*Extract*:
+ + + + +
Developer Notes

2. A Little Reading

Pliny is developed using the plugin model adopted by Eclipse. To understand how to develop a plugin requires a significant amount of knowledge about aspects of the Eclipse platform that is quite different from Sun/Java's own technologies such as AWT, Swing and Applets. In the sections below we introduce some of the basic concepts, and provide some suggested readings for followup:

I largely avoid speaking of printed resources here, but if you are prepared to purchase only one book on developing plug-ins for Eclipse, you should try Eric Clayberg and Dan Rubel's Eclipse: Building Commercial-Quality Plug-ins (Addison Wesley). If you are prepared to buy two books, I would suggest also purchasing Matthew Scarpino et al's book SWT/JFace in Action (Manning) which, as well as providing a very good grounding in SWT and JFace provides an two extended appendices a very good introduction to draw2d and GEF as well.

Why Plugins?

The Pliny project has two agendae, and they are both explored in part by aspects of the development of the Pliny software. One of these agendae is that the plugin approach to software development provides useful features that should interest those who develop tools for the digital humanities. If you are interested, I have made available a draft version of a paper I have given that speaks about some aspects of why I think this is interesting. You can find it here.
+ + + + +
*Complete the following*:
[1] According to the developer notes on Pliny, which publisher issued the book SWT/JFace in Action?
[2] State whether each of the following agrees with the developer notes on Pliny, answering yes or no and quoting the deciding words: (a) Pliny is developed with a plugin model that Eclipse has adopted; (b) the Pliny project has three agendae; (c) the paper made available is a draft version.

*Supplied material*:
+ + + + +
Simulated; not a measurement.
{"formula": "MgPd6Cu2", "space_group": "P4_2/mnm", "property": "orbital make-up of the electronic states", "method": {"name": "r²SCAN, with Löwdin's projections of the states", "program": "our DFT code", "known_error": "In our tests on 61 crystals, our DFT code and VASP agreed within 0.05 eV on a centre and 1 point on a share nine times in ten, but another choice of orbitals often changes a share by 10 to 60% of itself, and typically moves a centre by 0.1 eV, or by 0.3 for an early metal's d and 0.7 for a metal's p."}, "notes": ["Our DFT code projects the states on free atoms' orbitals, made orthogonal by Löwdin's method, and our own script averages over energy, so counts and shares are approximate.", "A shell's centre is the mean energy of the middle 80% of its filled states, over all its element's atoms, and its marks are the means around their 10% and 90% points. Its count includes its share of the bonds, so a formally empty shell has one too.", "Energies are from the Fermi level, and states are counted down to −12 eV. A shell may have gaps between its marks, so its centre is a mean and needn't be a level. Weight in a distant band can pull a mark far out, and the centre too.", "Densities of states are of both spins, and are converged to about 5%, except beside narrow peaks and in dips. Those at the Fermi level are averaged over about 0.1 eV, so beside a steep edge they take in its tail.", "The rest of the states lies in shells that aren't named, such as most elements' outer s, or in no orbital, as between the atoms. Most metals' empty p shells aren't projected on, so their neighbours' counts and shares take in part of that weight."], "structure": {"cell": {"a": 8.09, "c": 3.924}, "sites": [["Mg", "2a", 0, 0, 0], ["Pd", "4f", 0.3454, 0.3454, 0], ["Pd", "8i", 0.0091, 0.328, 0], ["Cu", "4g", 0.3198, 0.6802, 0]], "relaxed_in": "r²SCAN", "starting_structure": "a calculated one from the Alexandria database"}, "values": {"filled_shells": {"Pd 4d": {"electrons_per_atom": 9.4, "centre_eV": -2.53, "lower_mark_eV": -4.5, "upper_mark_eV": -0.6}, "Cu 3d": {"electrons_per_atom": 9.8, "centre_eV": -2.08, "lower_mark_eV": -3.7, "upper_mark_eV": -0.8}}, "states_at_the_fermi_level_per_eV_per_atom": 0.65, "mean_states_per_eV_per_atom_in_ranges_from_the_fermi_level": {"−1.5 to 0 eV": 1.72, "−0.3 to 0 eV": 0.91, "0 to 0.3 eV": 0.42, "0 to 1.5 eV": 0.3}, "shares_at_the_fermi_level_percent": {"Pd 4d": 75, "Cu 3d": 9, "the rest": 16}, "states_at_the_fermi_level_per_eV_per_atom_of_its_element": {"Pd 4d": 0.73, "Cu 3d": 0.26}}, "ground_state": {"method": "r²SCAN", "program": "our DFT code", "energy_above_hull_meV_per_atom": 25, "magnetic_order": "none"}, "notes_on_the_results": {"notes": ["Within 1.5 eV of the Fermi level the density of states, per eV and atom and averaged over about 0.1 eV, is highest (2.46) at −0.90 eV. Within 1.5 eV of the Fermi level it is lowest (0.25) at +0.35 eV."]}, "run_times": {"this_property": ["Our DFT code, r²SCAN single point with density of states (18 atoms, 225 k-points, 1,088-point k-mesh for the density of states): 41 s on 16 vCPUs (AMD EPYC)."]}}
+ + + + +
*Task answers*:
[1] Manning.

[2]
(a) Yes: "Pliny is developed using the plugin model adopted by Eclipse"
(b) No: "The Pliny project has two agendae"
(c) Yes: "I have made available a draft version of a paper I have given"